_Exercise details_: Your task is to reproduce the entries below word for word.

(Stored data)
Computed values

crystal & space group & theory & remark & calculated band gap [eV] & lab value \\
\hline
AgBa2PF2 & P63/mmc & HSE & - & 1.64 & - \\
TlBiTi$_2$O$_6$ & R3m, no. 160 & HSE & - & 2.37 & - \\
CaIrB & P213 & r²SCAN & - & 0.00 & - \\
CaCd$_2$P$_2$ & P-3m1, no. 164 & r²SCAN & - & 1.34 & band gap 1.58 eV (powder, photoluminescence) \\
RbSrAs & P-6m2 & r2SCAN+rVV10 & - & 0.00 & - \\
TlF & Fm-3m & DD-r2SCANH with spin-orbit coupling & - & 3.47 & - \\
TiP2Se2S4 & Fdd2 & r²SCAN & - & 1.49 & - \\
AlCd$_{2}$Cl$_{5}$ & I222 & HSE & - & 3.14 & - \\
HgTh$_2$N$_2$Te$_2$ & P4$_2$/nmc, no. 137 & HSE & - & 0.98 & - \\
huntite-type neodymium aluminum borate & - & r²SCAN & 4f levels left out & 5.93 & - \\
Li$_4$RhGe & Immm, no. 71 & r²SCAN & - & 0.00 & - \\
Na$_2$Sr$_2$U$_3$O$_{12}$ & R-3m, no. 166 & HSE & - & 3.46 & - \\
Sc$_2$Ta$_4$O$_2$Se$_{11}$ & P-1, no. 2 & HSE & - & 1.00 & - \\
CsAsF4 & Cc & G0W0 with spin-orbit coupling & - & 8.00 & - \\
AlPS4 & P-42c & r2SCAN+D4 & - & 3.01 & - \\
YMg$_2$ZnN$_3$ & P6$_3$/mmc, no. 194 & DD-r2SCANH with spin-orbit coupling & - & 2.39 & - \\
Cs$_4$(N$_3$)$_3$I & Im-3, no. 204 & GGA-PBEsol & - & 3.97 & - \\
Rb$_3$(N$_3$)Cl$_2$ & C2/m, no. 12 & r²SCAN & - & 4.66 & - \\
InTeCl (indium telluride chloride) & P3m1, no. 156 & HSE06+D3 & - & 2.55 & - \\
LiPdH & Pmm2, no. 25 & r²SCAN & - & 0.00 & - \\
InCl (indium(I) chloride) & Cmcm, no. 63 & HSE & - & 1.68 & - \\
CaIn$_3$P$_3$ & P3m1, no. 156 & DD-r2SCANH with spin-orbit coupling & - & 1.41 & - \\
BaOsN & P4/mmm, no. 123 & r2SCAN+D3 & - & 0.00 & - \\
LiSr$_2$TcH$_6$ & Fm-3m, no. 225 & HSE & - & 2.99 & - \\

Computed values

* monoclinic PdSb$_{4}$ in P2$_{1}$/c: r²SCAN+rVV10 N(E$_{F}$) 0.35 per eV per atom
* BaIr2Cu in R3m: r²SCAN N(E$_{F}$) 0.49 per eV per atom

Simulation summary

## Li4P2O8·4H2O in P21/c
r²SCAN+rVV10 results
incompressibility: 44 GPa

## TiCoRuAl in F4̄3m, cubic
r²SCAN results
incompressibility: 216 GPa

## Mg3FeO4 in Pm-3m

_Problem solution_:
Computed values

crystal & space group & theory & remark & calculated band gap [eV] & lab value \\
\hline
AgBa2PF2 & P63/mmc & HSE & - & 1.64 & - \\
TlBiTi$_2$O$_6$ & R3m, no. 160 & HSE & - & 2.37 & - \\
CaIrB & P213 & r²SCAN & - & 0.00 & - \\
CaCd$_2$P$_2$ & P-3m1, no. 164 & r²SCAN & - & 1.34 & band gap 1.58 eV (powder, photoluminescence) \\
RbSrAs & P-6m2 & r2SCAN+rVV10 & - & 0.00 & - \\
TlF & Fm-3m & DD-r2SCANH with spin-orbit coupling & - & 3.47 & - \\
TiP2Se2S4 & Fdd2 & r²SCAN & - & 1.49 & - \\
AlCd$_{2}$Cl$_{5}$ & I222 & HSE & - & 3.14 & - \\
HgTh$_2$N$_2$Te$_2$ & P4$_2$/nmc, no. 137 & HSE & - & 0.98 & - \\
huntite-type neodymium aluminum borate & - & r²SCAN & 4f levels left out & 5.93 & - \\
Li$_4$RhGe & Immm, no. 71 & r²SCAN & - & 0.00 & - \\
Na$_2$Sr$_2$U$_3$O$_{12}$ & R-3m, no. 166 & HSE & - & 3.46 & - \\
Sc$_2$Ta$_4$O$_2$Se$_{11}$ & P-1, no. 2 & HSE & - & 1.00 & - \\
CsAsF4 & Cc & G0W0 with spin-orbit coupling & - & 8.00 & - \\
AlPS4 & P-42c & r2SCAN+D4 & - & 3.01 & - \\
YMg$_2$ZnN$_3$ & P6$_3$/mmc, no. 194 & DD-r2SCANH with spin-orbit coupling & - & 2.39 & - \\
Cs$_4$(N$_3$)$_3$I & Im-3, no. 204 & GGA-PBEsol & - & 3.97 & - \\
Rb$_3$(N$_3$)Cl$_2$ & C2/m, no. 12 & r²SCAN & - & 4.66 & - \\
InTeCl (indium telluride chloride) & P3m1, no. 156 & HSE06+D3 & - & 2.55 & - \\
LiPdH & Pmm2, no. 25 & r²SCAN & - & 0.00 & - \\
InCl (indium(I) chloride) & Cmcm, no. 63 & HSE & - & 1.68 & - \\
CaIn$_3$P$_3$ & P3m1, no. 156 & DD-r2SCANH with spin-orbit coupling & - & 1.41 & - \\
BaOsN & P4/mmm, no. 123 & r2SCAN+D3 & - & 0.00 & - \\
LiSr$_2$TcH$_6$ & Fm-3m, no. 225 & HSE & - & 2.99 & - \\

Computed values

* monoclinic PdSb$_{4}$ in P2$_{1}$/c: r²SCAN+rVV10 N(E$_{F}$) 0.35 per eV per atom
* BaIr2Cu in R3m: r²SCAN N(E$_{F}$) 0.49 per eV per atom

Simulation summary

## Li4P2O8·4H2O in P21/c
r²SCAN+rVV10 results
incompressibility: 44 GPa

## TiCoRuAl in F4̄3m, cubic
r²SCAN results
incompressibility: 216 GPa

## Mg3FeO4 in Pm-3m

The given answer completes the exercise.